# WHAT YOU HAVE TO DO
Within the entries below, find the portion that opens with the line containing "r2SCAN gives Sn2Ni3Mg" and closes with the line containing "r2SCAN+rVV10 gives ZnAu3Ba2Sb4". Retype that portion exactly and only.

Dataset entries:
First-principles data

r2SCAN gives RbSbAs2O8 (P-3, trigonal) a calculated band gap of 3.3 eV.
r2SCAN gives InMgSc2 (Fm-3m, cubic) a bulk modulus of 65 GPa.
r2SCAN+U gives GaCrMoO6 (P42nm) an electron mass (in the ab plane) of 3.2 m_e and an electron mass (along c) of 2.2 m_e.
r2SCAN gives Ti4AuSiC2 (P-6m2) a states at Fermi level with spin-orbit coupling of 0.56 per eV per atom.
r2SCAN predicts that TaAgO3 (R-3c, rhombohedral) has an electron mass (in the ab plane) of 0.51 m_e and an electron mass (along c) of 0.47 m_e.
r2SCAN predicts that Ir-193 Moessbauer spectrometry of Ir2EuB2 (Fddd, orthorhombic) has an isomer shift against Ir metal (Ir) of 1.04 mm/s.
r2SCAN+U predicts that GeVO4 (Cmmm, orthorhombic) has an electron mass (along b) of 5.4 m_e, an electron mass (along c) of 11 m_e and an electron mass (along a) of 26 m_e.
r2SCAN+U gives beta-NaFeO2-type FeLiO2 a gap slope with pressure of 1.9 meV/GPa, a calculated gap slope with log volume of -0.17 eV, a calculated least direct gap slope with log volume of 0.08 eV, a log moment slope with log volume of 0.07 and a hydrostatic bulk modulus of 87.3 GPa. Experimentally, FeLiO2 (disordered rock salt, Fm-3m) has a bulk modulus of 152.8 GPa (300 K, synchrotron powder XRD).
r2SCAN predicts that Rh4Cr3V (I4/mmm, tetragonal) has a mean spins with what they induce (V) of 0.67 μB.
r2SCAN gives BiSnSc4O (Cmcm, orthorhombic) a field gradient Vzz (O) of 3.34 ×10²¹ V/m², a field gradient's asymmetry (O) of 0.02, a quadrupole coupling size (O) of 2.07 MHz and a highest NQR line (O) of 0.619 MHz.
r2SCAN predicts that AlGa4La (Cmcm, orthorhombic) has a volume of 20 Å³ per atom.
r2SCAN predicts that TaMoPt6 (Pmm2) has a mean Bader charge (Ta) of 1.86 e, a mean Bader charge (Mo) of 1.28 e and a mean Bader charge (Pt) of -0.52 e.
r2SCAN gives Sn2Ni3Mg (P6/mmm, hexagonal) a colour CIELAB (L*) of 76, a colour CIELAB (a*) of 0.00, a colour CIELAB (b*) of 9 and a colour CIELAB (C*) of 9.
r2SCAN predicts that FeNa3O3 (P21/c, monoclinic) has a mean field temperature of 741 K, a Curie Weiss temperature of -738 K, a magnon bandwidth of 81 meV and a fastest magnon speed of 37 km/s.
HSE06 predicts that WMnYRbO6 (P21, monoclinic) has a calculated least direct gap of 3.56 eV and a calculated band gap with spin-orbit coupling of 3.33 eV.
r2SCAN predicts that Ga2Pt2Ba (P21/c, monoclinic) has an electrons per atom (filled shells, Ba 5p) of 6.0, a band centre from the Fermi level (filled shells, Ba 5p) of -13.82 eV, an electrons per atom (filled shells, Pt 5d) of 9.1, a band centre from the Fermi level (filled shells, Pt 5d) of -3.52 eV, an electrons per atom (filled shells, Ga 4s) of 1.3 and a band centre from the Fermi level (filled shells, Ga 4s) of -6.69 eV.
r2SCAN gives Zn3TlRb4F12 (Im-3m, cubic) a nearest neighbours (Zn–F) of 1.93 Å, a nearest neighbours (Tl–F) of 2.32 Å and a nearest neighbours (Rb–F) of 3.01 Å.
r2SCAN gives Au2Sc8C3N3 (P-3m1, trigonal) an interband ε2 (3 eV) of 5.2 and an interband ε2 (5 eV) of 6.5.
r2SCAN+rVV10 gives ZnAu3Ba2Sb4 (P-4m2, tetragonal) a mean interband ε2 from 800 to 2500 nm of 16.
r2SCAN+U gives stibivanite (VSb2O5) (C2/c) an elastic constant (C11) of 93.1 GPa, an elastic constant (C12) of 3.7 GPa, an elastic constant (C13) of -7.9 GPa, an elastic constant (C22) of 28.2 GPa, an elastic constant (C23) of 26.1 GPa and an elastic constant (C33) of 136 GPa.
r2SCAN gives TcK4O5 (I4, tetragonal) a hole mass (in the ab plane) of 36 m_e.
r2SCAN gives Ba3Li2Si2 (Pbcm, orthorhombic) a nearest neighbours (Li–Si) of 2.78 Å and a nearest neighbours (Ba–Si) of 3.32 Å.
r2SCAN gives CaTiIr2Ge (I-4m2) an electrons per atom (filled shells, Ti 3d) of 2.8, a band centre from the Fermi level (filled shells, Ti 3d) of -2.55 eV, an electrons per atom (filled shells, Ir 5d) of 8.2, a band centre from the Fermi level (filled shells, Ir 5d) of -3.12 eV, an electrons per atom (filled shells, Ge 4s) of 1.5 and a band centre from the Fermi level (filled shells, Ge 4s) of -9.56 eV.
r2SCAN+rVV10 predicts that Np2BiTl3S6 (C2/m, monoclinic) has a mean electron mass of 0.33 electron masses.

* * *

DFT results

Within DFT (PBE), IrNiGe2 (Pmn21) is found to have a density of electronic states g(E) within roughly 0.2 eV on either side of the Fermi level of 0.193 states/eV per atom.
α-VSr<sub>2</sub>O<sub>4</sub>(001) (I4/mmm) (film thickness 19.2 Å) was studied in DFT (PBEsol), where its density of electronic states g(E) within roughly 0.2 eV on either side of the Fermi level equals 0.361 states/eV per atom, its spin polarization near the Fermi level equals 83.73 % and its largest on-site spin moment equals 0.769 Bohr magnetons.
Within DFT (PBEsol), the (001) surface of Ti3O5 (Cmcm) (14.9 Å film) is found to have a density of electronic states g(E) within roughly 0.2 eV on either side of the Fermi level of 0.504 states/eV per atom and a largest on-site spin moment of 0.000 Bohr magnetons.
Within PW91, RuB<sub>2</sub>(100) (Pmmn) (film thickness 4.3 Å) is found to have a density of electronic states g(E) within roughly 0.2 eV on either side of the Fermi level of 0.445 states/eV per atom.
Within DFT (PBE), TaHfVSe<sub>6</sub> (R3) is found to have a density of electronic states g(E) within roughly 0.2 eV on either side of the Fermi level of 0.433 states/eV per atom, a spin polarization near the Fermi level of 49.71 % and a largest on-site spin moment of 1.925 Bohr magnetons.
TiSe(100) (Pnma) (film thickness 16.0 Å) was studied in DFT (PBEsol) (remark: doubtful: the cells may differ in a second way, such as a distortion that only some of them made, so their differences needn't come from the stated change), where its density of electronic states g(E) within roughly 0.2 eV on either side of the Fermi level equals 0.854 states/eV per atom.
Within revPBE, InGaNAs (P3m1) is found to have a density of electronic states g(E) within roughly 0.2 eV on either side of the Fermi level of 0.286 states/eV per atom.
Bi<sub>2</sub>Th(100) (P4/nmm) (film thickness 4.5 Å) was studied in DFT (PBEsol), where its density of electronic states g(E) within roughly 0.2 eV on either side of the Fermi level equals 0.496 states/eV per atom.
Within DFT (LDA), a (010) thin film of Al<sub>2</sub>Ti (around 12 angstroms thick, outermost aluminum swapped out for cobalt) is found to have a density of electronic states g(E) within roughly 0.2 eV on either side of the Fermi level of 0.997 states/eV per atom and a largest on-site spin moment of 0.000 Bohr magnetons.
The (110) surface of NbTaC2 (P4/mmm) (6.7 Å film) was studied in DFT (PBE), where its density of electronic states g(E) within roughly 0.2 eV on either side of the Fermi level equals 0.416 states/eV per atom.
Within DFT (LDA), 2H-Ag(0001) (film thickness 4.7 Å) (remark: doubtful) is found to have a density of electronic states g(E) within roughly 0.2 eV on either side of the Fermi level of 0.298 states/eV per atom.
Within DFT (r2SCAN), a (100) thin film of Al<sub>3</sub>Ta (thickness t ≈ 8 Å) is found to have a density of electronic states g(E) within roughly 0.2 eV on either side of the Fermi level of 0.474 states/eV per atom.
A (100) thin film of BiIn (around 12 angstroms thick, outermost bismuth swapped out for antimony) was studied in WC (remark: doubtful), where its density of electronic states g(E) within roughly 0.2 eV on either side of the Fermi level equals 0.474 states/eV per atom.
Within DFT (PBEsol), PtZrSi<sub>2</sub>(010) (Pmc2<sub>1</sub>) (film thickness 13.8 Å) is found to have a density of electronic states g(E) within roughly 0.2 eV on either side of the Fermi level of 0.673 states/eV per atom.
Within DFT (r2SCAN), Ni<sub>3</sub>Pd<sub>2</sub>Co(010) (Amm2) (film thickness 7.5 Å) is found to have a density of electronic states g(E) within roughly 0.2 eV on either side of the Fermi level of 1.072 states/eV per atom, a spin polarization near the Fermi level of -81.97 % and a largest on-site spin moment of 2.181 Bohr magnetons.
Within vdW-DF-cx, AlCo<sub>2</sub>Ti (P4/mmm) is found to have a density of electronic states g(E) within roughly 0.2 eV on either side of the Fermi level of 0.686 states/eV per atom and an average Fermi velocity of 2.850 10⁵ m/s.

---

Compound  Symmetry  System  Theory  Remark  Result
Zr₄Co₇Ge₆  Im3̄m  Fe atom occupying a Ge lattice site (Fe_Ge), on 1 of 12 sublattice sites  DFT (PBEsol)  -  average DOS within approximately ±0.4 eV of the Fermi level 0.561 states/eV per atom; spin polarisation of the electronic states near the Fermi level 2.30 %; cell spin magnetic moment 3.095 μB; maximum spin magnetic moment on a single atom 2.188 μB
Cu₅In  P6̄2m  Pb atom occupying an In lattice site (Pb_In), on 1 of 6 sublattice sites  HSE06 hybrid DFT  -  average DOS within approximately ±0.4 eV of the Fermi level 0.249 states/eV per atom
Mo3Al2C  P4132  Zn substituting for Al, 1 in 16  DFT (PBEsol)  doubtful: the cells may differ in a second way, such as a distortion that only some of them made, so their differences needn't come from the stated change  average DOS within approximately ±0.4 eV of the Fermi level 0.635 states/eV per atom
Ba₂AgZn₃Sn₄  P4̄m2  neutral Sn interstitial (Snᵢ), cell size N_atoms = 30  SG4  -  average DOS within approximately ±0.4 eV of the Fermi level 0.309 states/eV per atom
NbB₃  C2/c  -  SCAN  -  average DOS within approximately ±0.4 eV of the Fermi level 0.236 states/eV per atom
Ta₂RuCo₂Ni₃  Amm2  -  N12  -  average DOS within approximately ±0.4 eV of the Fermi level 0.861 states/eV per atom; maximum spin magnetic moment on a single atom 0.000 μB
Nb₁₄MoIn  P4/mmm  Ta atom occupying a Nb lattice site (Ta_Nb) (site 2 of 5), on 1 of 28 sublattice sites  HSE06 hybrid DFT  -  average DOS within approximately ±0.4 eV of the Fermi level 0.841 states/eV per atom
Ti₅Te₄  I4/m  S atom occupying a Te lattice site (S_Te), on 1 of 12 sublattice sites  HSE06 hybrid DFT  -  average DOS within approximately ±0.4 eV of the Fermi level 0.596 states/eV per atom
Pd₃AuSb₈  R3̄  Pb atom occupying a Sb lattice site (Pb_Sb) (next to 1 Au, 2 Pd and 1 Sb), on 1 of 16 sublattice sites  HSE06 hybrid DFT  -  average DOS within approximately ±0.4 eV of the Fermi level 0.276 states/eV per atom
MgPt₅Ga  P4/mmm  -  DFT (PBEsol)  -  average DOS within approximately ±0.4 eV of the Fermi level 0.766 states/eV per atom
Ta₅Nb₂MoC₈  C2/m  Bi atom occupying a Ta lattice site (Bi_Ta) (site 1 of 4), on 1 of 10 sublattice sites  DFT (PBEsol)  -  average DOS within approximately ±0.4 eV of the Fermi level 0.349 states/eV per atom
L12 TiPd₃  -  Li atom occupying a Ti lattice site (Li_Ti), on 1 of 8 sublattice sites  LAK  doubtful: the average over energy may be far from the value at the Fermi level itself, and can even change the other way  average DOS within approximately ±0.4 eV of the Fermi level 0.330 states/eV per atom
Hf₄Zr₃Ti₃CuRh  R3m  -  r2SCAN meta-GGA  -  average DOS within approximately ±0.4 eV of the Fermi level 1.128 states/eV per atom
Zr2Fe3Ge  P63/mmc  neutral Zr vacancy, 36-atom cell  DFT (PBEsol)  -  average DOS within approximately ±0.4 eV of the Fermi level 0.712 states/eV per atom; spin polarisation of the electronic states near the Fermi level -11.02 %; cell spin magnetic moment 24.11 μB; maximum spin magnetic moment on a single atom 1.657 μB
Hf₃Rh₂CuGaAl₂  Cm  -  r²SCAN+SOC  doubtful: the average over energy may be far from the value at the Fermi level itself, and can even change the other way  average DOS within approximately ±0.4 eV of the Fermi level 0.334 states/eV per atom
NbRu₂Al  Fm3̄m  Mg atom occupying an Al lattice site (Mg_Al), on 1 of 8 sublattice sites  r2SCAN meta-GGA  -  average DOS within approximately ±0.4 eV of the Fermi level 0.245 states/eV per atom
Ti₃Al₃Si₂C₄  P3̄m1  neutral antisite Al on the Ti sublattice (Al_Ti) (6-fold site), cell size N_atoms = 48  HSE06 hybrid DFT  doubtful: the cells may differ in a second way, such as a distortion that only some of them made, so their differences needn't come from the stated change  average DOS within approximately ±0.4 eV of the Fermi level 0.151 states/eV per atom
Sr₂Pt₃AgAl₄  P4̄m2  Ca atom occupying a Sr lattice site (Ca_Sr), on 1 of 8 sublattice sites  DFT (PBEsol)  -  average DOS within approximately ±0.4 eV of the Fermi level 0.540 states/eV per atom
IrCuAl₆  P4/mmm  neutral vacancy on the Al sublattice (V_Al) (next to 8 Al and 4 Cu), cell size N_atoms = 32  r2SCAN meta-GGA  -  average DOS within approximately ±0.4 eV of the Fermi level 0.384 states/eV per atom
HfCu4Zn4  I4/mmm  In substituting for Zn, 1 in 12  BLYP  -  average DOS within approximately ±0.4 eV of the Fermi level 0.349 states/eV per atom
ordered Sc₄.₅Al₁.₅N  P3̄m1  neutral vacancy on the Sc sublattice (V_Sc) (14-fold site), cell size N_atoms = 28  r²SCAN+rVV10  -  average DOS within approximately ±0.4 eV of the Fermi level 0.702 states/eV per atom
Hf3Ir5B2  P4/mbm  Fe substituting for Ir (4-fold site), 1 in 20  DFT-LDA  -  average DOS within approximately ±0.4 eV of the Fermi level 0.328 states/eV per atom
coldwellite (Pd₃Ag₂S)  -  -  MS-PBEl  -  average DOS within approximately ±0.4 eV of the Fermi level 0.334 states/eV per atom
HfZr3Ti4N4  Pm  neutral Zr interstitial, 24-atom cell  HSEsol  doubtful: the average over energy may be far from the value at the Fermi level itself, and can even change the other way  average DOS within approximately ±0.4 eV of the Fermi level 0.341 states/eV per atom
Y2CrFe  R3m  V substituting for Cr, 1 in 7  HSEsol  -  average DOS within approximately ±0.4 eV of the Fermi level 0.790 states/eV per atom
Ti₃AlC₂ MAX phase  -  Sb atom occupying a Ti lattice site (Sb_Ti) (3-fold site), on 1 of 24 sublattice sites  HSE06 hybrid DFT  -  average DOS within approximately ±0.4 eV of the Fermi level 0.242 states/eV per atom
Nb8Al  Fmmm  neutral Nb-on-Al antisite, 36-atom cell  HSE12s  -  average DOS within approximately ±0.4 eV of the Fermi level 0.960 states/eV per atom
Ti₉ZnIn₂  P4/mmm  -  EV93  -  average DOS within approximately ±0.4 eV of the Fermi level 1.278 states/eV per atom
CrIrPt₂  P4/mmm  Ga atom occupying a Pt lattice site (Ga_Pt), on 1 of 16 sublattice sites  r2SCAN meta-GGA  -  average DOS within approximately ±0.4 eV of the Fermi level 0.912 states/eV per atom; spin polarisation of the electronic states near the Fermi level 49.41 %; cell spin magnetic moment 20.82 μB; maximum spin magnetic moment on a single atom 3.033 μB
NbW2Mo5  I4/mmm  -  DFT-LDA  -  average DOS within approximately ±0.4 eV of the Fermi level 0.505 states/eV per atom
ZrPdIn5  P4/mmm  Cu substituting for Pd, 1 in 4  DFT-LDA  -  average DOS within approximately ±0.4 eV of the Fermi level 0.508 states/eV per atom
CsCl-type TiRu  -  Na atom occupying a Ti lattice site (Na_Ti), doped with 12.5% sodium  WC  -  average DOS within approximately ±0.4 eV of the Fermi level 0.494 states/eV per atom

# RESPONSE AREA
r2SCAN gives Sn2Ni3Mg (P6/mmm, hexagonal) a colour CIELAB (L*) of 76, a colour CIELAB (a*) of 0.00, a colour CIELAB (b*) of 9 and a colour CIELAB (C*) of 9.
r2SCAN predicts that FeNa3O3 (P21/c, monoclinic) has a mean field temperature of 741 K, a Curie Weiss temperature of -738 K, a magnon bandwidth of 81 meV and a fastest magnon speed of 37 km/s.
HSE06 predicts that WMnYRbO6 (P21, monoclinic) has a calculated least direct gap of 3.56 eV and a calculated band gap with spin-orbit coupling of 3.33 eV.
r2SCAN predicts that Ga2Pt2Ba (P21/c, monoclinic) has an electrons per atom (filled shells, Ba 5p) of 6.0, a band centre from the Fermi level (filled shells, Ba 5p) of -13.82 eV, an electrons per atom (filled shells, Pt 5d) of 9.1, a band centre from the Fermi level (filled shells, Pt 5d) of -3.52 eV, an electrons per atom (filled shells, Ga 4s) of 1.3 and a band centre from the Fermi level (filled shells, Ga 4s) of -6.69 eV.
r2SCAN gives Zn3TlRb4F12 (Im-3m, cubic) a nearest neighbours (Zn–F) of 1.93 Å, a nearest neighbours (Tl–F) of 2.32 Å and a nearest neighbours (Rb–F) of 3.01 Å.
r2SCAN gives Au2Sc8C3N3 (P-3m1, trigonal) an interband ε2 (3 eV) of 5.2 and an interband ε2 (5 eV) of 6.5.
r2SCAN+rVV10 gives ZnAu3Ba2Sb4 (P-4m2, tetragonal) a mean interband ε2 from 800 to 2500 nm of 16.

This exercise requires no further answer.